Learning Compiler -- Semantic Analysis, CodeGen and Optimization

This is the summary of Stanford Compiler Lessons on Coursera

Semantic Analysis

Semantic Analysis is used to understand the meaning of code, this is the hardest part for me.

Analyse Scope

There are two kinds of scopes, static scope and dynamic scope, most languages has static scopes

In the example language Cool, there are 5 kinds of scopes:
- Class declarations (introduce class names)
- Method definitions (introduce method names)
- Let expressions (introduce object id’s)
- Formal parameters (introduce object id’s)
- Attribute definitions (introduce object id’s)
- Case expressions (introduce object id’s)
also, methods and class names have complex scopes.
Symbol Table

A data structure that tracks the current bindings of identifiers, we can use a stack to represent it. we can first, build an abstract syntax tree, then use symbol table to check and bind things together, so if something is not right, we claim an error.
Types

A language’s type system specifies which operations are valid for which types.
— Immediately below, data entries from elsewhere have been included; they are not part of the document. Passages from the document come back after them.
Relaxed surfaces of La2F2P (P-3m1)

Miller indices refer to the conventional cell with roughly a = 4.1 Å, c = 6.9 Å. A slab's termination, or an adsorbate's site, needn't be the most stable one. Unless it was free, the lattice is the bulk crystal's, which may come from another functional.

A (0001) slab (4 F, 4 La and 2 P atoms), relaxed in r2SCAN:
10
Lattice="4.1409 0 0 -2.0705 3.5861 0 0 0 28.2463" pbc="T T F"
F 0 2.391 7.874
La 2.07 1.195 8.915
P 0 0 10.602
La 0 2.391 12.313
F 2.07 1.195 13.391
F 0 2.391 14.855
La 2.07 1.195 15.934
P 0 0 17.644
La 0 2.391 19.331
F 2.07 1.195 20.372

A (0001) slab with La2P beyond the crystal's formula (6 F, 8 La and 4 P atoms), relaxed in r2SCAN:
18
Lattice="4.1409 0 0 0 7.1723 0 0 0 28.2463" pbc="T T F"
F 2.07 5.987 7.871
La 2.07 1.089 8.922
La 0 4.874 8.853
P 2.07 3.592 10.571
P 0 7.157 10.66
La 0 2.396 12.282
La 2.07 5.961 12.331
F 2.07 1.225 13.383
F 0 4.761 13.41
F 0 2.411 14.836
F 2.07 5.947 14.863
La 2.07 1.211 15.915
La 0 4.776 15.965
P 0 0.015 17.586
P 2.07 3.581 17.675
La 2.07 6.083 19.324
La 0 2.298 19.393
F 2.07 1.185 20.375

Relaxed structures: WCrGe2Si2

Biaxial strain was applied to WCrGe2Si2 in the (001) plane. Positive strain is tensile. Indices refer to the conventional cell of the ordered crystal (Amm2). On the tetragonal axes of the simpler crystal in which Cr and W aren't told apart, (001) is of the type {001}. The atoms and the rest of the lattice relaxed, so that the only stress is the imposed one.

WCrGe2Si2 (Amm2), +1% biaxial strain in the (001) plane, relaxed in PBE (VASP):
{"group": "Amm2", "cell": {"a": 4.616, "b": 4.619, "c": 7.926}, "sites": [["Cr", "2b", 0.5, 0, 0.504], ["Ge", "2a", 0, 0, 0.3383], ["Ge", "2b", 0.5, 0, 0.8322], ["Si", "2a", 0, 0, 0.6604], ["Si", "2b", 0.5, 0, 0.1615], ["W", "2a", 0, 0, 0.0037]]}

WCrGe2Si2 (Amm2), +2% biaxial strain in the (001) plane, relaxed in PBE (VASP):
{"group": "Amm2", "cell": {"a": 4.662, "b": 4.665, "c": 7.895}, "sites": [["Cr", "2b", 0.5, 0, 0.5034], ["Ge", "2a", 0, 0, 0.3384], ["Ge", "2b", 0.5, 0, 0.832], ["Si", "2a", 0, 0, 0.6607], ["Si", "2b", 0.5, 0, 0.162], ["W", "2a", 0, 0, 0.0035]]}

WCrGe2Si2 (Amm2), +3% biaxial strain in the (001) plane, relaxed in PBE (VASP):
{"group": "Amm2", "cell": {"a": 4.707, "b": 4.711, "c": 7.867}, "sites": [["Cr", "2b", 0.5, 0, 0.5029], ["Ge", "2a", 0, 0, 0.3386], ["Ge", "2b", 0.5, 0, 0.8318], ["Si", "2a", 0, 0, 0.661], ["Si", "2b", 0.5, 0, 0.1625], ["W", "2a", 0, 0, 0.0032]]}

WCrGe2Si2 (Amm2), +3% biaxial strain in the (001) plane, other dimensions held, relaxed in PBE (VASP):
{"group": "Amm2", "cell": {"a": 4.707, "b": 4.711, "c": 7.961}, "sites": [["Cr", "2b", 0.5, 0, 0.5038], ["Ge", "2a", 0, 0, 0.3387], ["Ge", "2b", 0.5, 0, 0.8323], ["Si", "2a", 0, 0, 0.6604], ["Si", "2b", 0.5, 0, 0.1612], ["W", "2a", 0, 0, 0.0036]]}

Relaxed surfaces of YRh3As (I4mm)

Miller indices refer to the conventional cell with roughly a = 4.0 Å, c = 10.6 Å. A slab's termination, or an adsorbate's site, needn't be the most stable one. Unless it was free, the lattice is the bulk crystal's, which may come from another functional.

A (001) slab (2 As, 6 Rh and 2 Y atoms), relaxed in RPBE with the first 6 atoms held:
10
Lattice="4.0493 0 0 0 4.0493 0 0 0 24.7933" pbc="T T F"
As 0 0 6.4
Rh 2.025 0 7.741
Rh 0 2.025 7.741
Rh 2.025 2.025 9.538
Y 0 0 10.418
As 2.025 2.025 11.876
Rh 2.025 0 13.222
Rh 0 2.025 13.222
Rh 0 0 15.099
Y 2.025 2.025 15.545

A (001) slab with H added as an adsorbate (4 As, 1 H, 12 Rh and 4 Y atoms), relaxed in RPBE with the first 12 atoms held:
21
Lattice="4.0493 4.0493 0 -4.0493 4.0493 0 0 0 24.7933" pbc="T T F"
As 0 0 6.4
As 0 4.049 6.4
Rh 0 2.025 7.741
Rh -2.025 4.049 7.741
Rh 2.025 4.049 7.741
Rh 0 6.074 7.741
Rh -2.025 2.025 9.538
Rh 2.025 2.025 9.538
Y 0 0 10.418
Y 0 4.049 10.418
As -2.025 2.025 11.876
As 2.025 2.025 11.876
Rh 0 2.015 13.248
Rh -2.037 4.053 13.221
Rh 2.037 4.053 13.221
Rh 0 6.097 13.202
Rh 0 4.092 15.044
Rh 0 8.046 15.179
Y -1.976 2.005 15.576
Y 1.976 2.005 15.576
H 0 0.742 16.646

A (001) slab with H added as an adsorbate (4 As, 1 H, 12 Rh and 4 Y atoms), relaxed in RPBE with the first 12 atoms held:
21
Lattice="4.0493 4.0493 0 -4.0493 4.0493 0 0 0 24.7933" pbc="T T F"
As 0 0 6.4
As 0 4.049 6.4
Rh 0 2.025 7.741
Rh -2.025 4.049 7.741
Rh 2.025 4.049 7.741
Rh 0 6.074 7.741
Rh -2.025 2.025 9.538
Rh 2.025 2.025 9.538
Y 0 0 10.418
Y 0 4.049 10.418
As -2.025 2.025 11.876
As 2.025 2.025 11.876
Rh -0.002 2.007 13.205
Rh -2.042 4.047 13.205
Rh 2.036 4.048 13.238
Rh -0.001 6.086 13.238
Rh -0.024 4.026 15.038
Rh 0.033 0.033 15.184
Y 2.064 2.064 15.578
Y 2.007 6.056 15.578
H 3.649 3.649 16.722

The goal of type checking is to ensure that operations are used with the correct types.
- The types in Cool are:
  - Class Names
  - SELF_TYPE
- How to configure type:
  - The user declares types for identifiers
  - The compiler infers types for expressions
Type Checking

using logical rules to infer the type of one expression.

Building logical blocks:
- Symbol ^ is “and”
- Symbol => is “if-then”
- x:T is “x has type T”
- |- means “it is provable that…”
Notice: Types are computed in a bottom-up pass over the AST
Type Environment

Since variables don’t have a solid type, a type environment gives types for free variables, or more precisely, a type environment is a function to transfer varaibles to Types

Let O be a function from ObjectIdentifiers to Types

The sentence O |- e: T

is read: Under the assumption that variables have the types given by O, it is provable that the expression e has the type T

Type environment is passed down the AST from the root towards the leaves, while types are computed up the AST from the leaves towards the root, notice the diffrerece here.
Subtyping

Define a relation called subtyping ≤ on classes
- X ≤ X
- X ≤ Y if X inherits from Y
- X ≤ Z if X ≤ Y and Y ≤ Z
lub(X,Y), the least upper bound of X and Y, is Z if
- X ≤ Z ^ Y ≤ Z, then Z is an upper bound
- X ≤ Z’ ^ Y ≤ Z’ => Z ≤ Z’, then Z is least among upper bounds
the least upper bound of two types is their least common ancestor in the inheritance tree
Typing Methods

M for method signatures, M(C,f) = (T1,…Tn,Tn+1) means in class C there is a method f that f(x1:T1,…,xn:Tn): Tn+1 this is mostly used in dispatch and barely used anywhere else,but it must be added to all rules.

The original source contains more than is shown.